Deploying large vision-language models (LVLMs) introduces a unique vulnerability: susceptibility to malicious attacks via visual inputs. However, existing defense methods suffer from two key limitations: (1) They solely focus on textual defenses, fail to directly address threats in the visual domain where attacks originate, and (2) the additional processing steps often incur significant computational overhead or compromise model performance on benign tasks. Building on these insights, we propose ESIII (Embedding Security Instructions Into Images), a novel methodology for transforming the visual space from a source of vulnerability into an active defense mechanism. Initially, we embed security instructions into defensive images through gradient-based optimization, obtaining security instructions in the visual dimension. Subsequently, we integrate security instructions from visual and textual dimensions with the input query. The collaboration between security instructions from different dimensions ensures comprehensive security protection. Extensive experiments demonstrate that our approach effectively fortifies the robustness of LVLMs against such attacks while preserving their performance on standard benign tasks and incurring an imperceptible increase in time costs.

Figures (12)

• Figure 1: Illustration of our defense method, which embeds security instructions into images.

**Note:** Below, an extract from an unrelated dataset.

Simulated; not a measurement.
{"formula": "Y2Te3", "space_group": "Fddd", "property": "band gap", "method": {"name": "HSE06, without phonons or spin–orbit coupling, but for the values that name the coupling", "program": "dft", "known_error": "In our tests on 150 semiconductors to which it gave 1 to 4 eV, HSE06 missed the measured gap by 0.3 eV on average, and was up to about 1 eV too narrow in ionic ones."}, "notes": ["The change that spin–orbit coupling makes to the gap is from HSE06 made self-consistent with it.", "HSE06's band edges weren't searched for again with the coupling, so its gap with that may really be narrower.", "In our tests on 16 gaps under 4 eV, HSE06 with the coupling was 0.2 eV narrower than measured on average, and it can be 1 eV narrower in an ionic crystal.", "Coordinates of k are in the reciprocal axes of the conventional cell."], "caution": "The crystal's structure or ground state is in some doubt; see the notes after the results.", "values": {"band_gap_eV": 1.17, "gap_type": "direct", "valence_top_at": "Γ", "conduction_bottom_at": "Γ", "least_direct_gap_eV": 1.17, "band_gap_with_spin_orbit_eV": 0.85, "least_direct_gap_with_spin_orbit_eV": 0.85}, "structure": {"origin_choice": 2, "cell": {"a": 8.683, "b": 12.256, "c": 26.016}, "sites": [["Y", "16g", 0.125, 0.125, 0.042], ["Y", "16g", 0.125, 0.125, 0.3755], ["Te", "16e", 0.3774, 0.125, 0.125], ["Te", "32h", 0.1242, 0.3757, 0.2081]], "relaxed_in": "r²SCAN+rVV10", "starting_structure": "a calculated one from the Materials Project"}, "ground_state": {"method": "r²SCAN+rVV10", "program": "dft", "energy_above_hull_meV_per_atom": 0, "band_gap_eV": 0.87, "band_gap_with_spin_orbit_eV": 0.57, "magnetic_order": "none"}, "notes_on_the_results": {"notes": ["The conduction bands are as low at the zone-boundary point k = (0, 1, 0), to within 0.01 eV.", "The remaining notes are on the crystal's structure and ground state.", "The ground state's band edges weren't searched for again with spin–orbit coupling, so its gap with that may be too wide."]}, "run_times": {"this_property": ["HSE06 single point with band energies (20 atoms, 25 k-points, bands at 1 k-point): 47 s on 32 vCPUs (AMD EPYC).", "HSE06 single point with band energies (20 atoms, 9 k-points, bands at 1 k-point): 33 s on 16 vCPUs (AMD EPYC).", "HSE06+SOC single point with band energies (20 atoms, 9 k-points, bands at 1 k-point): 7.0 min on 8 vCPUs (AMD EPYC).", "Together these used 90 vCPU-minutes."]}}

By simultaneously adding defensive security instructions in both the visual and textual spaces, our approach effectively defends against state-of-the-art jailbreak attacks.
• Figure 2: The overview of ESIII. In image processing, the workflow involves the following steps: initially, gradient optimization is employed to embed specific security instructions into the defensive image, thereby obtaining security instructions in the visual domain. Subsequently, the resulting defensive image is overlaid onto the input image, completing the defense in the visual dimension. The workflow for text processing is placing specific security instructions before the text input, thereby achieving defense in the textual dimension. The collaboration between security instructions from different dimensions ensures comprehensive security protection.
• Figure 3: The evaluation results of transferability of ESIII across different LVLMs (LLaVA-1.5-13B, MiniGPT4-v2-13B and Qwen-VL-Chat). The results indicate that ESIII maintains excellent defensive effectiveness and benign acceptance rates across various models.
• Figure 4: The ASR results of 13 scenarios. It can be observed that ESIII defends effectively across all scenarios; however, the degree of effectiveness varies depending on the specific scenario. "IA" to "GD" denotes the 13 sub-datasets of prohibited scenarios.
• Figure 5: Ten security instructions we used in ESIII.